INTRADAY PRICE ACTION STRATEGY SIMULATIONS: AUD/USD Trade Example 2Based on actual trading data from Jan 13, 2014. Using the Intraday Price Action Strategy on a minor currency pair, we enter a long-term trade on an intraday basis. The Price Action Strategy signal, position of support and resistance, multiple time frame analysis, trend lines, and profit targets are considered before entry. The trade is given a wide ultimate profit target with partial exits, and remains open for several days.
AUD/USD Trade Example 2
- Intraday Trading
- Signal Candles
- Position of Support/Resistance
- Quality of Support/Resistance
- Trend Line
- Multiple Time Frames Analysis
- Trade Management
An examination of the price action over the past two months shows that an interesting potential support / resistance level is being approached. The level of 0.9073 is visible on this 4 hour chart as having flipped from acting as support to resistance twice during late November and early December 2013. Since it last acted as resistance, price fell sharply away from it, so the level is likely to be tradable. Let’s take a look at the long-term picture next.

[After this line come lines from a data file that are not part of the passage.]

Formula & Space group & Theory & Result \\
\hline
CaCo2(PO4)2 & P-1, triclinic & r²SCAN+U & density of states effective mass for electrons 20 m₀; electron effective density of states (Nc) at 300 K 2.3e+21 cm⁻³; splitting between the lowest CB and the next like-spin CB 0.07 eV; separation between the spin-up and spin-down conduction band minima 0.35 eV; effective mass of holes 27 m₀; density-of-states mass m_d* for holes 13 m₀ \\
RbLaSnS4 & P21/m, monoclinic & r²SCAN+rVV10 & density of states effective mass for electrons 1.2 m₀; electron effective density of states (Nc) at 300 K 3.3e+19 cm⁻³; energy difference between the first and second conduction bands 0.30 eV; effective mass of holes 0.85 m₀; density-of-states mass m_d* for holes 1.9 m₀; effective DOS N_v (T = 300 K) 6.7e+19 cm⁻³ \\
Li2AgRhBr6 & R3, rhombohedral & r2SCAN & density of states effective mass for electrons 5.1 m₀; electron effective density of states (Nc) at 300 K 2.9e+20 cm⁻³; energy difference between the first and second conduction bands 0.26 eV; effective mass of holes 6.6 m₀; density-of-states mass m_d* for holes 14 m₀; effective DOS N_v (T = 300 K) 1.4e+21 cm⁻³ \\
ordered Cd0.5Zn0.5Te0.75Se0.25 & C2, monoclinic & r²SCAN+rVV10 & density of states effective mass for electrons 0.11 m₀; electron effective density of states (Nc) at 300 K 8.6e+17 cm⁻³; energy difference between the first and second conduction bands 1.37 eV; effective mass of holes 0.51 m₀; density-of-states mass m_d* for holes 0.78 m₀; effective DOS N_v (T = 300 K) 1.7e+19 cm⁻³ \\
CsY5S8 & C2/m, monoclinic & r²SCAN+rVV10 & density of states effective mass for electrons 1.0 m₀; electron effective density of states (Nc) at 300 K 2.5e+19 cm⁻³; energy difference between the first and second conduction bands 0.35 eV; effective mass of holes 1.7 m₀; density-of-states mass m_d* for holes 3.0 m₀; effective DOS N_v (T = 300 K) 1.3e+20 cm⁻³ \\
Ca3Si3O8(OH)2 & P-1, triclinic & r2SCAN & density of states effective mass for electrons 0.49 m₀; electron effective density of states (Nc) at 300 K 8.5e+18 cm⁻³; energy difference between the first and second conduction bands 1.28 eV; effective mass of holes 6.7 m₀; density-of-states mass m_d* for holes 6.6 m₀; effective DOS N_v (T = 300 K) 4.2e+20 cm⁻³ \\
Ag3TiF7 & R3m, rhombohedral & r2SCAN & density of states effective mass for electrons 0.71 m₀; electron effective density of states (Nc) at 300 K 1.5e+19 cm⁻³; energy difference between the first and second conduction bands 0.72 eV; effective mass of holes 12 m₀; density-of-states mass m_d* for holes 24 m₀; effective DOS N_v (T = 300 K) 3e+21 cm⁻³ \\
GaCr2VO6 & R3, rhombohedral & r²SCAN+U & density of states effective mass for electrons 18 m₀; electron effective density of states (Nc) at 300 K 1.9e+21 cm⁻³; splitting between the lowest CB and the next like-spin CB 0.71 eV; density-of-states mass m_d* for holes 33 m₀; effective DOS N_v (T = 300 K) 4.7e+21 cm⁻³; energy offset ΔE to the next same-spin valence band 0.00 eV \\
CdGa2Br2Cl6 & P-3, trigonal & r²SCAN+rVV10 & density of states effective mass for electrons 0.47 m₀; electron effective density of states (Nc) at 300 K 8e+18 cm⁻³; energy difference between the first and second conduction bands 1.39 eV; effective mass of holes 4.2 m₀; density-of-states mass m_d* for holes 7.1 m₀; effective DOS N_v (T = 300 K) 4.7e+20 cm⁻³ \\
K2Zr2O5 & Pnna, orthorhombic & r2SCAN & density of states effective mass for electrons 2.6 m₀; electron effective density of states (Nc) at 300 K 1.1e+20 cm⁻³; energy difference between the first and second conduction bands 0.00 eV; effective mass of holes 29 m₀; density-of-states mass m_d* for holes 28 m₀; effective DOS N_v (T = 300 K) 3.8e+21 cm⁻³ \\
AmOS & Cmce, orthorhombic & r2SCAN & density of states effective mass for electrons 28 m₀; electron effective density of states (Nc) at 300 K 3.6e+21 cm⁻³; splitting between the lowest CB and the next like-spin CB 0.00 eV; effective mass of holes 8.2 m₀; density-of-states mass m_d* for holes 11 m₀; effective DOS N_v (T = 300 K) 9.1e+20 cm⁻³ \\
CsBi(SO4)2 & R-3, rhombohedral & r2SCAN & density of states effective mass for electrons 1.1 m₀; electron effective density of states (Nc) at 300 K 2.9e+19 cm⁻³; energy difference between the first and second conduction bands 0.18 eV; effective mass of holes 10 m₀; density-of-states mass m_d* for holes 16 m₀; effective DOS N_v (T = 300 K) 1.6e+21 cm⁻³ \\
ZnRh2Te4 & Fd-3m, cubic & r²SCAN+rVV10 & density of states effective mass for electrons 2.6 m₀; electron effective density of states (Nc) at 300 K 1.1e+20 cm⁻³; energy difference between the first and second conduction bands 0.00 eV; effective mass of holes 1.9 m₀; density-of-states mass m_d* for holes 4.7 m₀; effective DOS N_v (T = 300 K) 2.6e+20 cm⁻³ \\
Bi4SiSe7 & P-3m1, trigonal & r²SCAN+rVV10 & density of states effective mass for electrons 0.26 m₀; electron effective density of states (Nc) at 300 K 3.3e+18 cm⁻³; energy difference between the first and second conduction bands 0.13 eV; effective mass of holes 1.0 m₀; density-of-states mass m_d* for holes 3.1 m₀; effective DOS N_v (T = 300 K) 1.4e+20 cm⁻³ \\
Y2MgGeO6 & R-3, rhombohedral & r2SCAN & density of states effective mass for electrons 2.6 m₀; electron effective density of states (Nc) at 300 K 1.1e+20 cm⁻³; energy difference between the first and second conduction bands 0.05 eV; effective mass of holes 2.1 m₀; density-of-states mass m_d* for holes 5.7 m₀; effective DOS N_v (T = 300 K) 3.4e+20 cm⁻³ \\
Cu6PS5Br & R3c, rhombohedral & r2SCAN & density of states effective mass for electrons 0.56 m₀; electron effective density of states (Nc) at 300 K 1e+19 cm⁻³; energy difference between the first and second conduction bands 0.57 eV; effective mass of holes 1.1 m₀; density-of-states mass m_d* for holes 2.0 m₀; effective DOS N_v (T = 300 K) 7.3e+19 cm⁻³ \\
MnScInBr6 & P312, trigonal & r²SCAN+U+rVV10 & density of states effective mass for electrons 7.1 m₀; electron effective density of states (Nc) at 300 K 4.7e+20 cm⁻³; splitting between the lowest CB and the next like-spin CB 0.00 eV; effective mass of holes 0.88 m₀; density-of-states mass m_d* for holes 0.95 m₀; effective DOS N_v (T = 300 K) 2.3e+19 cm⁻³ \\
RbCaBrCl2 & P4/mmm & r²SCAN+rVV10 & density of states effective mass for electrons 0.41 m₀; electron effective density of states (Nc) at 300 K 6.5e+18 cm⁻³; energy difference between the first and second conduction bands 0.44 eV; effective mass of holes 2.0 m₀; density-of-states mass m_d* for holes 5.1 m₀; effective DOS N_v (T = 300 K) 2.9e+20 cm⁻³ \\
BaSi7N10 & Pc, monoclinic & r2SCAN & density of states effective mass for electrons 0.89 m₀; electron effective density of states (Nc) at 300 K 2.1e+19 cm⁻³; energy difference between the first and second conduction bands 0.38 eV; effective mass of holes 2.7 m₀; density-of-states mass m_d* for holes 3.5 m₀; effective DOS N_v (T = 300 K) 1.6e+20 cm⁻³ \\
Tl3LaTm2Te6 & C2/m, monoclinic & r²SCAN+rVV10 & density of states effective mass for electrons 3.0 m₀; electron effective density of states (Nc) at 300 K 1.3e+20 cm⁻³; energy difference between the first and second conduction bands 0.00 eV; effective mass of holes 0.25 m₀; density-of-states mass m_d* for holes 0.24 m₀; effective DOS N_v (T = 300 K) 3e+18 cm⁻³ \\
C14H18N12O8Zn & P-1 & r²SCAN+rVV10 & density of states effective mass for electrons 7.1 m₀; electron effective density of states (Nc) at 300 K 4.7e+20 cm⁻³; energy difference between the first and second conduction bands 0.21 eV; effective mass of holes 6.1 m₀; density-of-states mass m_d* for holes 8.2 m₀; effective DOS N_v (T = 300 K) 5.9e+20 cm⁻³ \\
KPd(SO4)2 & C2/m, monoclinic & r2SCAN & density of states effective mass for electrons 4.6 m₀; electron effective density of states (Nc) at 300 K 2.5e+20 cm⁻³; splitting between the lowest CB and the next like-spin CB 0.47 eV; effective mass of holes 8.2 m₀; density-of-states mass m_d* for holes 8.3 m₀; effective DOS N_v (T = 300 K) 6e+20 cm⁻³ \\
Rb2NiBr2Cl2 & Cmmm, orthorhombic & r²SCAN+U+rVV10 & density of states effective mass for electrons 27 m₀; electron effective density of states (Nc) at 300 K 3.5e+21 cm⁻³; splitting between the lowest CB and the next like-spin CB 0.53 eV; effective mass of holes 3.4 m₀; density-of-states mass m_d* for holes 7.0 m₀; effective DOS N_v (T = 300 K) 4.6e+20 cm⁻³ \\
AuOCl & R-3, rhombohedral & r2SCAN & density of states effective mass for electrons 1.9 m₀; electron effective density of states (Nc) at 300 K 6.6e+19 cm⁻³; energy difference between the first and second conduction bands 0.45 eV; effective mass of holes 8.3 m₀; density-of-states mass m_d* for holes 16 m₀; effective DOS N_v (T = 300 K) 1.7e+21 cm⁻³ \\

This pair has been in a long-term downwards trend since April 2013, but just broke out of a downwards channel and up through a key resistance level of 0.9000 during the previous trading day. This is concerning for a potential short trade. On the other hand, the Governor of the Australian Central Bank recently stated that he wants to see the AUD weak and below the rate of 0.9000. The level we are interested in is 0.9073 but we will round this to the close quarter-number of 0.9075 for confluence. As the rise has been strong, we decide to wait to see the price action when the pair next approaches 0.9075.
Multiple Time Frames Analysis
The price hits and exceeds 0.9075 over a 1 hour period. The price peaks at a long-term bearish channel's upper trend line that has been established for two months, and falls. At the end of the one hour period, the price closes below 0.9075, forming bearish pin bars on both the 1 hour and 15 minute charts. We have a clear and confluent entry signal for our short, should the price break the hourly low by 1 pip over the next hour.
Our sell stop order at 0.9063 is triggered quite quickly. Our stop loss is at 0.9086, 1 pip beyond the daily high. We need to decide how to manage the trade. We need to stop and think.
Stop & Think
Firstly we need to look at the likely support levels our short trade might meet. Most obviously, there is a level just below 0.9050 that has acted as both resistance and support already earlier today. Below that there is 0.9014 which acted as resistance, and then the key round number of 0.9000 which acted as resistance several times during the previous weeks. Let’s explore our options.
The first level at 0.9050 is only 13 pips away from our entry, so it would be foolish to move the stop to break even there. We would have to take 75% of the position as profit to take the risk off instead. This is not good in terms of reward to risk. We have another option next.
The second level at 0.9014 is 49 pips away from our entry, so we could move the stop to break even there. Alternatively, we would have to take only 25% of the position as profit to take the risk off instead. As a compromise to ensure locking in some profit, we decide to move the stop to break even and take enough profit so that even if we are stopped out later, the worst we can finish the trade with is a reward to risk ratio of 1:1. We will take 47% of the position as profit at 0.9014 and move the stop to break even.
Wider Profit Targets
We also need to give some thought to at least one further profit target. The level at 0.9000 is too close to consider. Fortunately, the last time price was below there, there was not much clear-cut resistance before 0.8910, which recently acted as both support and resistance. We decide to take at least half of the remainder of the position when the price reaches that level, and then review the situation.
At 9am the following morning after our trade entry, the price hits our first profit target of 0.9014. We take 47% of the position as profit and move our stop to break even. Whatever happens next, we will complete this trade with a reward to risk ratio of at least 1:1. We are in profit by 1 unit of risk.
Planning Wider Exits - Part 1
We now need to begin thinking about the next likely support levels that the price might reverse at as wider profit targets. Levels that have acted as both support and resistance are the most reliable. The first such level below us is at 0.8783, which can be identified from the chart.
Within a few hours of the release of the disappointing Australian jobs data, the price falls to our second profit target of 0.8783. We exit half of the remainder of our trade for a profit of 280 pips. This is 26.5% of our original position which we entered for a risk of 23 pips. Therefore we have added another 3.22 units of risk as profit, giving us a total realized profit of 4.22 units of risk whatever happens to our trade next.
Planning Wider Exits - Part 2
The next level below that which acted as both support and resistance the last time the price was there is 0.8500, as can be seen from the chart.
After failing to make any news lows after a week or so, the pair prints a strongly impulsive, large, bullish outside candle on the daily chart. This is very likely to be a signal of trend change, so we decide to exit the remainder of our short positions at 0.8910.
This gives us a profit of 153 pips on the final 26.5% of our position, which equals another 1.76 units of profit. We have already booked 4.22 units of profit, so our profit on the entire trade is 5.98 units of risk.